▶ **TEXT BLOCK**:
--- START ---
Matt Loehrer (45:54)
showing her the divorce papers or she shows it to him because she's talking about the instructions that Alpha Wayman wrote on the back and she says she said you gave this to me and he said yeah and she said in the elevator he's like uh-huh but she was talking about Alpha Wayman and not regular Wayman and this is right before by the way the the Alpha Wayman comes back and has a big fanny pack martial arts fight with the security guys after she punches she poaches
Tug McTighe (46:01)
Correct.
Alpha Wayman, not Wayman Wayman, right?
Right.
Matt Loehrer (46:22)
punches Deidre in the face.
Tug McTighe (46:24)
Right, and the weird statistical, the statistical anomaly is he has to eat a big thing, a chapstick. He rolls it all the way up and just eats the wax.
Matt Loehrer (46:30)
Yeah, he has to pull it all the way out.
Tug McTighe (46:35)
Okay, so.
Matt Loehrer (46:36)
--- END ---
▶ **ASSIGNED TASK**:
In the podcast transcript above, who does Matt Loehrer say gets punched in the face?

▶ **INFORMATION SHOWN**:
--- START ---
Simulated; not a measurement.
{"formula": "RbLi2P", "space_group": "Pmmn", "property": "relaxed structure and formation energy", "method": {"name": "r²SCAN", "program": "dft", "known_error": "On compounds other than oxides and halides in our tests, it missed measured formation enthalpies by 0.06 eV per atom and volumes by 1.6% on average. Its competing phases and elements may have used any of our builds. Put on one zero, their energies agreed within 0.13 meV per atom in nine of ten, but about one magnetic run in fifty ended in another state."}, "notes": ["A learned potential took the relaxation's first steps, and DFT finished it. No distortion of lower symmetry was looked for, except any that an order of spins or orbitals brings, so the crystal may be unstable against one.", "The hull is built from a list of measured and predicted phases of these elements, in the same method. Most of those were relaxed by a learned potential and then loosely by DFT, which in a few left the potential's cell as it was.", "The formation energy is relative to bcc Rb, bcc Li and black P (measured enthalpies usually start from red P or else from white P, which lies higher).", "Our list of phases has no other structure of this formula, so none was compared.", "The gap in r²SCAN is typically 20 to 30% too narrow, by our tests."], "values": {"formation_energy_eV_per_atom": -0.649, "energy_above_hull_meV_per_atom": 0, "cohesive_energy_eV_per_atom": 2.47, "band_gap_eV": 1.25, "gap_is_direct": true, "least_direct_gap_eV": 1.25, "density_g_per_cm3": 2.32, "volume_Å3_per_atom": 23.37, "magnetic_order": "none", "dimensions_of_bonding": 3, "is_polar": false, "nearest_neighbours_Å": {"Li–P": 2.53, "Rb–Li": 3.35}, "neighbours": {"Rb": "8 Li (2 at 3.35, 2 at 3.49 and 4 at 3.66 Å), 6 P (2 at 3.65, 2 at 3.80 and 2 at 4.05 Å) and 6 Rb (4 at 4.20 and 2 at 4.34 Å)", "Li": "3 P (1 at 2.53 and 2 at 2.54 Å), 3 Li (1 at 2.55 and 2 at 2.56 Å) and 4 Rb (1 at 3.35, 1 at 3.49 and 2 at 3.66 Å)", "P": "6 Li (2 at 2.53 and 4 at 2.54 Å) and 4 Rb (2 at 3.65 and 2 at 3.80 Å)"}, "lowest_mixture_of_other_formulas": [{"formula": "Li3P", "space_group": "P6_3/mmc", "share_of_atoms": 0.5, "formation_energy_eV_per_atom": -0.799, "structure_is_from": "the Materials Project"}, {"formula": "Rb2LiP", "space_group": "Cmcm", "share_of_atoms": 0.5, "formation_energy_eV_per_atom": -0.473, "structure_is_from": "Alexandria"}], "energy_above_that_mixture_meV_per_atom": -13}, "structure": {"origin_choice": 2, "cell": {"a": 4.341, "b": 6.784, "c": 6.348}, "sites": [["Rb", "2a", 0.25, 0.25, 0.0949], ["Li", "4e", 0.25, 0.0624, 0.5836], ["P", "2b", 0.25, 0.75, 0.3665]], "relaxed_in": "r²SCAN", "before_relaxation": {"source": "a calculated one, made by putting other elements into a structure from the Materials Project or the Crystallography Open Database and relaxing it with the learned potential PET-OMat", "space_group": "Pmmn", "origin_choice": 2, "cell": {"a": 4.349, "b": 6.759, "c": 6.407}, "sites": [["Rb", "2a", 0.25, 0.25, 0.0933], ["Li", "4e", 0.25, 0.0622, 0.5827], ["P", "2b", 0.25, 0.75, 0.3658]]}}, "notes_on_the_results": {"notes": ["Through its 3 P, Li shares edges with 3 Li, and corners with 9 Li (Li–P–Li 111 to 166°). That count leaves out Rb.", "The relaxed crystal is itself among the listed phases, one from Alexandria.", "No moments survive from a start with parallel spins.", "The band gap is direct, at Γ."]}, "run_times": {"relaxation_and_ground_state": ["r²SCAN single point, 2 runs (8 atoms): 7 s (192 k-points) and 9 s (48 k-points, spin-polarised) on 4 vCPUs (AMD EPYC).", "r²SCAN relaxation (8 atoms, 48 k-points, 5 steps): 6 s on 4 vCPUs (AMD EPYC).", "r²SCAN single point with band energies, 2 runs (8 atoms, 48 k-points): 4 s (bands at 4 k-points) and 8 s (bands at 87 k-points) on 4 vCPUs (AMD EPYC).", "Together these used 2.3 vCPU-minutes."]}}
--- END ---
▶ **PROBLEM SOLUTION**:
Deidre.